Asked, whether many of these projects may never be built, Class said he doesn't share that view. “Part of the decline [in onshore additions] certainly can be traced back to immature projects that were successful in 2017,” Class said.

But “I think that a great part – maybe two thirds – will be completed, possibly with a certain delay. … I don’t think they are completely out of the market.”

Juwi itself has not won any bids in 2017, and this year is building about 50MW in onshore wind capacity in Germany from later tenders.

Only blaming the onshore wind installation malaise on auction design flaws and community power deflects attention from the real and “giant” problems facing wind power in Germany, the CEO added.

“The giant problem is the fact that we hardly get any permits at the moment. That has numerous reasons. We need more areas, we need political support, a clear commitment and not just lip service.”

To overcome the bottleneck, the permitting process needs to be simplified and the number of possible appeals in lawsuits must be limited, Class said. Also, excessive species protection should be “normalised” and the number of staff at permitting agencies boosted, he added.

Class also cast doubts about the political scope for action of economics and environment minister Peter Altmaier, suggesting his own Christian Democrats (CDU) may not support him in bold measures to counter climate change.

“The question is, does Altmaier have political legroom, and does he have political support within the CDU?” Class said.

“I think, you simply have to acknowledge that the CDU may not have arrived in all points, where we need to go to in regards to the Paris targets signed by it as well,” Class explained.

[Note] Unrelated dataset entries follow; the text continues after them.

Estimates, from a fitted model

# ML-estimated band gap [eV]; ML-estimated total thermal conductivity [W/(m K)]; ML-estimated polycrystalline bulk modulus [GPa]; ML-estimated mean atomic volume [Å³]; ML-estimated ΔH_f [eV/atom]
O5 Sc2 Zn2 = 4.47, 8.9, 161, 11.9, -2.97
Y0.4Ga0.6N = 3.22, 7.9, 152, 13.2, -1.14
Pd0.8Pt0.2S2 = 0.66, 31.8, 45.8, 18.5, -0.30
K2Hg3Sn2S7.98Se0.02 = 2.44, 0.59, 22.2, 27, -0.64
As2 Cs3 Gd1 = 1.24, 0.79, 16.4, 42, -0.82
Ba3Te1.8W0.2O9 = 3.68, 1.73, 79, 14.9, -2.34
Cu1 Li1 O4 Ta1 = 2.48, 3.22, 123, 10.5, -2.34
C2/c SrPbTi0.2Ge1.8O6 = 3.73, 1.24, 79, 14.6, -2.19
K2AgBiBr5.05I0.95 = 2.23, 0.307, 20.6, 35, -1.14
RbLa0.15B0.85O2 = 5.29, 1.24, 42.6, 16.4, -2.60
CsNa1.9Sr0.1Sb = 0.83, 0.63, 18.5, 34, -0.56
Sn2SbS1.7Se0.3I3 = 1.57, 0.486, 20.3, 33, -0.40
Dy2 Er3 Pr1 S9 = 2.15, 1.23, 80, 23, -2.33
As2 Ca1 O6 Ru1 Tb4 = 0.97, 1.78, 107, 16.1, -2.93
In1.6Al0.4HgSe4 = 1.60, 0.88, 36.1, 27, -0.61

A fitted model's guesses for known or invented materials (not calculations).

[ML-DFT (r2SCAN)] Ba4SnN4 (space group P21/c, No. 14), (010) slab: γ_surf = 0.57 J/m2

“The CDU signed that [the Paris climate agreement] while in government. It is a test of how serious the CDU is about its own reliability. There are justified doubts about that.”

Altmaier last week had invited close to 70 top state politicians, as well as representatives from wind, anti-wind and environmental groups, for a “wind summit” to find ways out of the current onshore wind decline.

The meeting didn’t render any immediate results, but the minister pledged to come up with a “to-do list” of measures within two or three weeks after the meeting.